Observations with radio waves carried out in the seventies proved that interstellar space is not only full of hydrogen and dust, but also contains complex chemical compounds, or gaseous molecules, such as water (H20), ammonium (NH3) and methanol (CH3OH). This finding was surprising since very few chemical reactions are found in interstellar gas, which is extremely thin and cold. Since then, there is proof that these complex molecules can catalyze in the surface of tiny grains of interstellar dust, providing a chance to plant the origins of life in young planets.
At a microscopic level, the landscapes in space reveal veritable chemical factories of amazing complexity. Chemical elements join together to form molecules, a continuous process which diversifies since, as molecules become hotter, they eject their dust and become gaseous molecules in space.
If chemical elements were letters, molecules would be words and, like our fingerprints, molecules are unique.
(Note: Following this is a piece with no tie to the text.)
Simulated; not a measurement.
{"formula": "MnCN2", "space_group": "R-3m", "property": "dielectric response", "method": {"name": "r²SCAN finite displacements for the vibrations and the Born charges, by forces and Berry phases, and HSE06 perturbation theory for the electronic permittivity, at 0 K, in its magnetic order", "program": "dft", "known_error": "In our tests of this method on magnetic insulators in which HSE06 gave a value, most of them with a U, the electronic permittivity was typically 5% from the measured one (12 crystals, whose mean errors reached 10%), and the static one typically 7% (15, many measured at room temperature, whose mean errors reached 21%)."}, "notes": ["Perturbation theory here doesn't take r²SCAN with spin, so the electronic permittivity is HSE06's, on the same structure.", "The indices and the reflectance, at normal incidence, hold well below the gap and above the vibrations, and the polarisability is by Clausius and Mossotti's relation. A single permittivity is a mean over directions, and the single index and the reflectance follow from the mean electronic permittivity. The principal indices are listed lowest first, and the birefringence is their spread.", "Tensors have x along a and y in the plane of a and b, and a Born tensor is that of the atom at its site's listed position, with a row for each direction of the field.", "The listed frequencies are harmonic, at Γ and transverse, with each degenerate set given once. Stability away from Γ wasn't calculated.", "The remaining notes are on the crystal's structure and ground state.", "A real form can lie above another if it is made at high pressure or temperature. DFT can also misrank two forms, as r²SCAN puts rutile above anatase, and hcp Co above bcc.", "r²SCAN can choose the wrong magnetic order, or give one to a crystal that really has none."], "caution": "The crystal's structure or ground state is in some doubt; see the notes after the results.", "values": {"static_permittivity": 11.4, "electronic_permittivity": 4.39, "ionic_permittivity": 7.05, "refractive_index": 2.1, "principal_refractive_indices": [1.819, 1.819, 2.559], "birefringence": 0.74, "reflectance_below_the_gap": 0.125, "electronic_polarisability_Å3_per_formula_unit": 5.77, "static_permittivity_tensor": [[9.4, 0, 0], [0, 9.4, 0], [0, 0, 15.5]], "electronic_permittivity_tensor": [[3.31, 0, 0], [0, 3.31, 0], [0, 0, 6.55]], "born_charges_e": [{"site": "Mn", "mean": 2.65, "tensor": [[2.42, 0, 0], [0, 2.42, 0], [0, 0, 3.09]]}, {"site": "C", "mean": 1.63, "tensor": [[-0.18, 0, 0], [0, -0.18, 0], [0, 0, 5.25]]}, {"site": "N", "mean": -2.14, "tensor": [[-1.12, 0, 0], [0, -1.12, 0], [0, 0, -4.17]]}], "infrared_active_frequencies_cm-1": [209, 278, 626, 2057], "permittivity_that_each_adds": [3.97, 2.61, 0.09, 0.37], "other_optical_frequencies_cm-1": [215, 1296], "highest_polar_longitudinal_frequency_cm-1": 2230}, "structure": {"cell": {"a": 3.325, "c": 14.279}, "sites": [["Mn", "3a", 0, 0, 0], ["C", "3b", 0, 0, 0.5], ["N", "6c", 0, 0, 0.4139]], "relaxed_in": "r²SCAN", "starting_structure": "a measured one from the Crystallography Open Database"}, "ground_state": {"method": "r²SCAN", "program": "dft", "energy_above_hull_meV_per_atom": 6, "magnetic_order": "antiferromagnetic"}, "notes_on_the_results": {"notes": ["Of the 7.05 that the ions add to the mean permittivity, 3.97 comes from the vibration at 209 cm⁻¹ (kinetic energy 42% Mn, 36% N and 22% C) and 2.61 from that at 278 cm⁻¹ (44% N, 42% Mn and 14% C). The polar vibrations' mean frequency, weighted by what each adds and taken over inverse squares, is 237 cm⁻¹.", "The lowest optical vibration's kinetic energy is 42% Mn, 36% N and 22% C, and the highest one's 73% C and 27% N.", "The structure's symmetry forbids piezoelectricity.", "For comparison, the crystal was relaxed again and calculated wholly in PBEsol, with a U of 3.9 eV on Mn. Its volume there is 1.8% larger. That gives a mean electronic permittivity of 4.71 and a static one of 11.8, with the lowest vibration at 211 cm⁻¹. That relaxation, and any run in PBEsol with phonons or Berry phases, count in this record's times, but not in its values.", "The remaining notes are on the crystal's structure and ground state.", "The crystal lies 6 meV per atom above another structure of this formula, one from our own calculations in space group P6_3/mmc.", "Without a U, the gap in r²SCAN of a compound with moments on an open d shell can be several times too narrow."]}, "run_times": {"this_property": ["r²SCAN finite-difference Γ-point phonons with their ground state (8 atoms, 169 k-points, spin-polarised): 68 s on 16 vCPUs (AMD EPYC).", "r²SCAN single point with Berry-phase polarisation (8 atoms, 9×9×9 k-mesh, spin-polarised): 45 s on 4 vCPUs (AMD EPYC).", "r²SCAN single point with Berry-phase polarisation, 4 runs (8 atoms, 9×9×9 k-mesh, spin-polarised): 36 to 75 s each on 16 vCPUs (AMD EPYC), summing to 3.7 min.", "HSE06 single point (8 atoms, 64 k-points, spin-polarised): 11 s on 16 vCPUs (AMD EPYC).", "HSE06 DFPT permittivity and Born charges with their ground state (8 atoms, 64 k-points, 256-point k-mesh for the field's response in a reduced basis, 1,152-point k-mesh for the sum of the electric susceptibility, 4×4×4 k-mesh for the exact exchange in that response, spin-polarised): 44 min on 32 vCPUs (Intel Xeon).", "PBEsol+U single point, 2 runs (8 atoms, spin-polarised): 5 s (98 k-points) and 8 s (432 k-points) on 4 vCPUs (AMD EPYC).", "PBEsol+U relaxation (8 atoms, 98 k-points, spin-polarised, 6 steps): 8 s on 4 vCPUs (AMD EPYC).", "PBEsol+U single point with band energies, 2 runs (8 atoms, 432 k-points, spin-polarised): 8 s (bands at 31 k-points) and 13 s (bands at 89 k-points) on 4 vCPUs (AMD EPYC).", "PBEsol+U DFPT Γ-point phonons, permittivity and Born charges with their ground state (8 atoms, 98 k-points, 128-point k-mesh for the field's response in a reduced basis, 864-point k-mesh for the sum of the electric susceptibility, spin-polarised): 93 s on 16 vCPUs (AMD EPYC).", "Together these used 25 vCPU-hours."]}}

Many molecules present in interstellar space emit specific radiation in the millimeter and submillimeter wavelengths that can be identified by ALMA. In some cases, these molecules are immersed inside oceans of a very complex chemical composition, which is a necessary requirement for life, as we know it, to appear.
Thus, while studying these molecules in space with ALMA, we obtain information on the temperatures and density of the clouds of gas and dust which are the birthplace of stars and planets, and we explore the cosmic origins of life in Earth-like planets.